Kindness in the Kingdom Hall
Jehovah's Witnesses are the warmest bunch of believers the OCeeker has encountered in all his seeking days. You know something, oh congregants of the evangelical kind who ignore your visitors and gather in familiar clusters? The OCeeker was greeted by no less than a dozen J-Dubs, and one man, named after the disciple whom Jesus loved, offered to sit next to your rabbi and help him understand the service.
The congregation was a balanced mix of crackers, Mexis, Asians and soul-brethren. Many women were hot as hell, seeing as how there is always something sexy about a conservatively dressed, good-lookin' gal. And the OCeeker loves 'em black, white, even Puerto Rican or Haitian. They were all suited and booted, and the OCeeker stood out like a sore thumb among them. The disciple whom Jesus loved opened a song book, and he and the OCeeker sang praises side-by-side. Imagine Yves Saint Laurent standing next to Larry the Cable Guy in the house of the holy.

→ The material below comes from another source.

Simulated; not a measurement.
{"formula": "Cs3Ag2Br2Cl3", "space_group": "I4/mmm", "property": "relaxed structure and formation energy", "method": {"name": "r²SCAN+rVV10", "program": "dft"}, "notes": ["A learned potential took the relaxation's first steps, and DFT finished it. No distortion of lower symmetry was looked for, except any that an order of spins or orbitals brings, so the crystal may be unstable against one.", "The hull is built from a list of measured and predicted phases of these elements, in the same method. Most of those were relaxed by a learned potential and then loosely by DFT, which in a few left the potential's cell as it was.", "In our tests the cohesive energies of 22 transition metals missed by 0.4 eV per atom on average, and a compound carries its elements' errors in proportion.", "A label such as Cs1 counts that element's sites, in the structure's order.", "The formation energy is relative to bcc Cs, fcc Ag, solid Br₂ and Cl₂ molecules.", "Our list of phases has no other structure of this formula, so none was compared.", "r²SCAN+rVV10 puts Cu's and Ag's filled d levels too high, so such a compound's gap is typically 1 to 2 eV too narrow, and can close."], "structure": {"cell": {"a": 5.143, "c": 27.223}, "sites": [["Cs", "2a", 0, 0, 0], ["Cs", "4e", 0, 0, 0.3642], ["Ag", "4e", 0, 0, 0.2124], ["Br", "4d", 0, 0.5, 0.25], ["Cl", "2b", 0, 0, 0.5], ["Cl", "4e", 0, 0, 0.1206]], "relaxed_in": "r²SCAN+rVV10", "before_relaxation": {"source": "a calculated one from the Alexandria database", "space_group": "I4/mmm", "cell": {"a": 5.254, "c": 27.79}, "sites": [["Cs", "2a", 0, 0, 0], ["Cs", "4e", 0, 0, 0.3673], ["Ag", "4e", 0, 0, 0.2127], ["Br", "4d", 0, 0.5, 0.25], ["Cl", "2b", 0, 0, 0.5], ["Cl", "4e", 0, 0, 0.1207]]}}, "values": {"formation_energy_eV_per_atom": -1.54, "energy_above_hull_meV_per_atom": 39, "cohesive_energy_eV_per_atom": 3.1, "band_gap_eV": 2.39, "gap_is_direct": false, "least_direct_gap_eV": 3.11, "density_g_per_cm3": 4.06, "volume_Å3_per_atom": 36.0, "magnetic_order": "none", "dimensions_of_bonding": 3, "is_polar": false, "nearest_neighbours_Å": {"Ag–Cl": 2.5, "Ag–Br": 2.77, "Cs–Cl": 3.28}, "neighbours": {"Cs1": "6 Cl (2 at 3.28 and 4 at 3.64 Å) [CsCl₆ octahedron, uneven bonds]", "Cs2": "5 Cl (4 at 3.66 and 1 at 3.70 Å) and 4 Br at 4.03 Å", "Ag": "1 Cl at 2.50 Å and 4 Br at 2.77 Å [AgClBr₄ square pyramid]", "Br": "4 Ag at 2.77 Å and 4 Cs at 4.03 Å", "Cl1": "6 Cs (4 at 3.64 and 2 at 3.70 Å)", "Cl2": "1 Ag at 2.50 Å and 5 Cs (1 at 3.28 and 4 at 3.66 Å)"}, "lowest_mixture_of_other_formulas": [{"formula": "CsCl", "space_group": "Pm-3m", "share_of_atoms": 0.6, "formation_energy_eV_per_atom": -2.341, "structure_is_from": "the Materials Project"}, {"formula": "AgBr", "space_group": "Fm-3m", "share_of_atoms": 0.4, "formation_energy_eV_per_atom": -0.436, "structure_is_from": "the Materials Project"}], "energy_above_that_mixture_meV_per_atom": 39}, "notes_on_the_results": {"notes": ["Through its 4 Br and 1 Cl, Ag shares edges with 4 Ag, and corners with 4 Ag (Ag–Br–Ag 137°). That count leaves out Cs.", "No moments survive from a start with parallel spins.", "The band gap is indirect, from the zone-boundary point k = (0.5, 0.5, 0) to Γ. The least direct gap lies at Γ. Here k is in the reciprocal axes of the conventional cell."], "on_the_method": {"known_error": "On compounds with a large volume per atom in our tests, it missed measured formation enthalpies by 0.06 eV per atom and volumes by 1.7% on average. Its competing phases and elements may have used any of our builds. Put on one zero, their energies agreed within 0.13 meV per atom in nine of ten, but about one magnetic run in fifty ended in another state."}}, "run_times": {"relaxation_and_ground_state": ["The learned potential PET-MAD, first guess at the structure, which DFT may not use (10 atoms): 9 s on 4 vCPUs (AMD EPYC).", "r²SCAN+rVV10 single point (10 atoms, 25 k-points, spin-polarised): 23 s on 4 vCPUs (Intel Xeon).", "r²SCAN+rVV10 relaxation (10 atoms, 25 k-points, 6 steps): 27 s on 4 vCPUs (Intel Xeon).", "r²SCAN+rVV10 relaxation (10 atoms, 100 k-points, 2 steps): 4 s on 16 vCPUs (AMD EPYC).", "r²SCAN+rVV10 single point with band energies, 6 runs (10 atoms, 25 k-points): from 13 s to 26 s (both of those: bands at 16 k-points) on 4 vCPUs (Intel Xeon), summing to 1.9 min.", "Together these used 12 vCPU-minutes."]}}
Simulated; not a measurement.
{"formula": "BaCu2SnSeS3", "space_group": "P1", "property": "Seebeck coefficient against doping and temperature", "of": {"carriers": "holes"}, "method": {"name": "Boltzmann equation at a constant relaxation time, on HSE06's bands with spin–orbit coupling, as our own script fitted them to its levels and r²SCAN's", "program": "The DFT code and BoltzTraP2 26.3.1", "known_error": "In our only tests with gaps over 1 eV in r²SCAN, on three oxides and TiCoSb, whose gaps reach 2.2 eV, it fell short of all 14 measured coefficients, typically by a third."}, "notes": ["BoltzTraP2 interpolated the bands from 325 k-points that symmetry leaves distinct, and misses further points near the edges by about 1 meV.", "Each mass is that of one parabolic band with as many holes and the same conductivity or Seebeck coefficient.", "The values without an axis are for grains of all orientations side by side. In so low a symmetry the axes are the conductivity's principal ones, which are found anew at each doping and temperature.", "While one sign of carrier conducts, the coefficient depends on how the relaxation time changes with energy, and not on its length. The second set of values has scattering in proportion to the density of states, which in doped crystals missed measurements by more, nearly always falling short, and sometimes had the wrong sign.", "Doping only moves the Fermi level in the static crystal's bands, which is crude at 10²¹ per cm³. Phonon drag and polarons are left out, and whether the crystal can be so doped or so heated isn't calculated.", "The remaining notes are on the crystal's structure and ground state.", "r²SCAN+rVV10 puts Cu's and Ag's filled d levels too high, so such a compound's gap is typically 0.6 to 1.1 eV too narrow, and can close."], "caution": "Some of these results are doubtful; see the notes after them.", "structure": {"cell": {"a": 6.273, "b": 6.442, "c": 6.338, "alpha": 60.68, "beta": 60.45, "gamma": 79.04}, "sites": [["Ba", "1a", 0, 0, 0], ["Cu", "1a", 0.1981, 0.6132, 0.6552], ["Cu", "1a", 0.7738, 0.3732, 0.4918], ["Sn", "1a", 0.4936, 0.4932, 0.0094], ["Se", "1a", 0.4927, 0.8483, 0.5853], ["S", "1a", 0.1379, 0.4909, 0.4174], ["S", "1a", 0.5048, 0.1598, 0.9288], ["S", "1a", 0.8502, 0.4955, 0.0648]], "relaxed_in": "r²SCAN+rVV10", "starting_structure": "a calculated one from the Open Quantum Materials Database"}, "values": {"net_doping_per_cm3": [1e+18, 1e+19, 1e+20, 1e+21], "seebeck_coefficient_microvolt_per_K": {"300 K": [510, 316, 151, 76], "600 K": [654, 457, 271, 129], "900 K": [731, 533, 339, 166]}, "seebeck_coefficient_with_scattering_by_density_of_states_microvolt_per_K": {"300 K": [432, 237, 64, 15], "600 K": [544, 347, 159, 43], "900 K": [622, 424, 231, 81]}, "seebeck_coefficient_by_axis_microvolt_per_K": {"best conducting": {"300 K": [504, 309, 143, 67], "600 K": [642, 445, 258, 123], "900 K": [722, 524, 331, 163]}, "second": {"300 K": [539, 346, 190, 96], "600 K": [699, 502, 312, 143], "900 K": [756, 558, 362, 172]}, "third": {"300 K": [514, 319, 148, 77], "600 K": [644, 448, 261, 123], "900 K": [721, 523, 330, 159]}}, "conductivity_over_relaxation_time_1e18_per_ohm_m_s": {"300 K": [0.037, 0.36, 3.1, 18], "600 K": [0.024, 0.24, 2.2, 17], "900 K": [0.018, 0.18, 1.8, 15]}, "conductivity_over_relaxation_time_by_axis_1e18_per_ohm_m_s": {"best conducting": {"300 K": [0.087, 0.85, 7.0, 35], "600 K": [0.052, 0.51, 4.7, 32], "900 K": [0.037, 0.37, 3.6, 29]}, "second": {"300 K": [0.017, 0.17, 1.6, 16], "600 K": [0.015, 0.15, 1.5, 14], "900 K": [0.014, 0.14, 1.4, 13]}, "third": {"300 K": [0.0075, 0.073, 0.62, 3.2], "600 K": [0.0047, 0.047, 0.43, 3.0], "900 K": [0.0034, 0.034, 0.33, 2.6]}}, "fermi_level_below_the_valence_band_top_eV": {"300 K": [-0.09, -0.03, 0.05, 0.17], "600 K": [-0.26, -0.14, -0.01, 0.15], "900 K": [-0.46, -0.28, -0.1, 0.11]}, "conductivity_mass_in_electron_masses": {"300 K": [0.76, 0.78, 0.92, 1.6], "600 K": [1.2, 1.2, 1.3, 1.7], "900 K": [1.6, 1.6, 1.6, 1.9]}, "seebeck_mass_in_electron_masses": {"300 K": [1.1, 1.2, 1.3, 2.6], "600 K": [1.7, 1.8, 1.9, 2.5], "900 K": [2.1, 2.1, 2.1, 2.4]}, "highest_power_factor_over_relaxation_time_1e10_W_per_m_K2_s": {"300 K": 10, "600 K": 27, "900 K": 40}, "doping_at_that_power_factor_per_cm3": {"300 K": 1e+21, "600 K": 1e+21, "900 K": 1e+21}, "seebeck_coefficient_at_that_power_factor_microvolt_per_K": {"300 K": 76, "600 K": 131, "900 K": 166}, "with_a_coefficient_of_at_least_100_microvolt_per_K": {"highest_power_factor_over_relaxation_time_1e10_W_per_m_K2_s": {"300 K": 8.8}, "doping_at_that_power_factor_per_cm3": {"300 K": 4e+20}, "seebeck_coefficient_at_that_power_factor_microvolt_per_K": {"300 K": 100}}, "gap_of_these_bands_eV": 1.97}, "ground_state": {"method": "r²SCAN+rVV10", "program": "dft", "energy_above_hull_meV_per_atom": 34, "magnetic_order": "none"}, "notes_on_the_results": {"notes": ["The bands are r²SCAN's, corrected by a fit to HSE06's own levels at 45 k-points. Near the edges the fit misses a point that is left out of it by about 5 meV, on average.", "The bands have a gap of 1.97 eV, against a gap of 1.15 eV in r²SCAN with spin–orbit coupling.", "Within 0.3 eV of their top, the valence bands have maxima at Γ (one valley) and at Γ (one valley, 0.16 eV lower).", "The highest power factor is sought among the dopings of 10¹⁷ to 10²¹ per cm³ that give the coefficient the carriers' own sign, and leave the Fermi level within 0.5 eV of the gap. At 300 and 900 K it is still rising at one of those limits. At 300 K its coefficient is under 100 μV/K in size, so the carriers' own conduction of heat would leave a poor thermoelectric.", "The remaining notes are on the crystal's structure and ground state.", "The crystal's relaxation moved far from the starting structure."]}, "run_times": {"this_property": ["r²SCAN single point (8 atoms, 4×4×4 k-mesh): 23 s on 4 vCPUs (AMD EPYC).", "r²SCAN single point (8 atoms, 6×6×6 k-mesh): 16 s on 16 vCPUs (AMD EPYC).", "r²SCAN single point with band energies (8 atoms, 4×4×4 k-mesh, bands at 228 k-points): 14 s on 16 vCPUs (AMD EPYC).", "r²SCAN single point with band energies (8 atoms, 4×4×4 k-mesh, bands at 7 k-points): 22 s on 4 vCPUs (AMD EPYC).", "r²SCAN+SOC single point with band energies, 6 runs (8 atoms, 4×4×4 k-mesh): from 14 s (bands at 19 k-points) to 79 s (bands at 82 k-points) on 16 vCPUs, summing to 3.5 min.", "Gaussian-process model of a hybrid's correction to the bands, 3 runs: 2 to 3 s each on 4 vCPUs (Intel Xeon), summing to 7 s.", "HSE06+SOC single point with band energies, 2 runs (8 atoms, 3×3×3 k-mesh, light settings): 70 s (bands at 13 k-points) and 3.1 min (bands at 18 k-points) on 16 vCPUs.", "BoltzTraP2, band interpolation and Boltzmann transport (8 atoms, 12 bands, 325 irreducible k-points): 9 s on 4 vCPUs (Intel Xeon).", "BoltzTraP2, band interpolation and search for valleys (8 atoms, 12 bands, 325 irreducible k-points): 4 s on 4 vCPUs (Intel Xeon).", "Together these used 2.3 vCPU-hours."]}}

Being as it was Bible study night and all, the service was mostly a didactic proceeding filled with Scripture readings and teachings from a variety of church members who took the pulpit, or else spoke from the pews when a game show-esque usher delivered a microphone to them. It was a cool turn from the glory-hogging ways of today's preachers. Two neat things stood out to the OCeeker: everyone was called on by name, showing that the church is a close-knit group that knows its members well, and children were allowed to participate. Precious in the sight of the Lord is the training up of l'il heretics.
We read from a Bible study booklet focused on the Acts of the Apostles, specifically looking at how St. Paul ministered to believers and faced tribulations while preaching to angry mobs in Jerusalem.
One sister in the congregation said the lesson she learned is that when a member of the church is  going through trouble such as sickness, “we want to offer our time and help them and try to give some words of encouragement.”
While earth-shattering insights weren't shared, it was encouraging to know that an Orange County congregation is paying attention to what is being taught.
Then it was time for skits, which really were brief demonstrations of how to mindfuck the unsuspecting into accepting the religion. One involved a woman demonstrating how to help a struggling Bible student understand how to apply the Scriptures to her life. Another, put on by two men, showed the congregation how to handle hostile people at the doorstep when they go witnessing. A final sketch saw a woman getting church magazines into the hands of a pagan. 
The nearly two-hour service included a hymn that is appropriately titled “Make the Truth Your Own”. 

 
Upon a final prayer, the disciple whom Jesus loved offered to visit Chateau de Seeker for a Bible study. Didn't happen. But your pious scribe gladly accepted Bible study material and a couple of magazines.
The OCeeker gave the service three out of five false prophets. The Jehovah's Witnesses rightly teach everything they get wrong.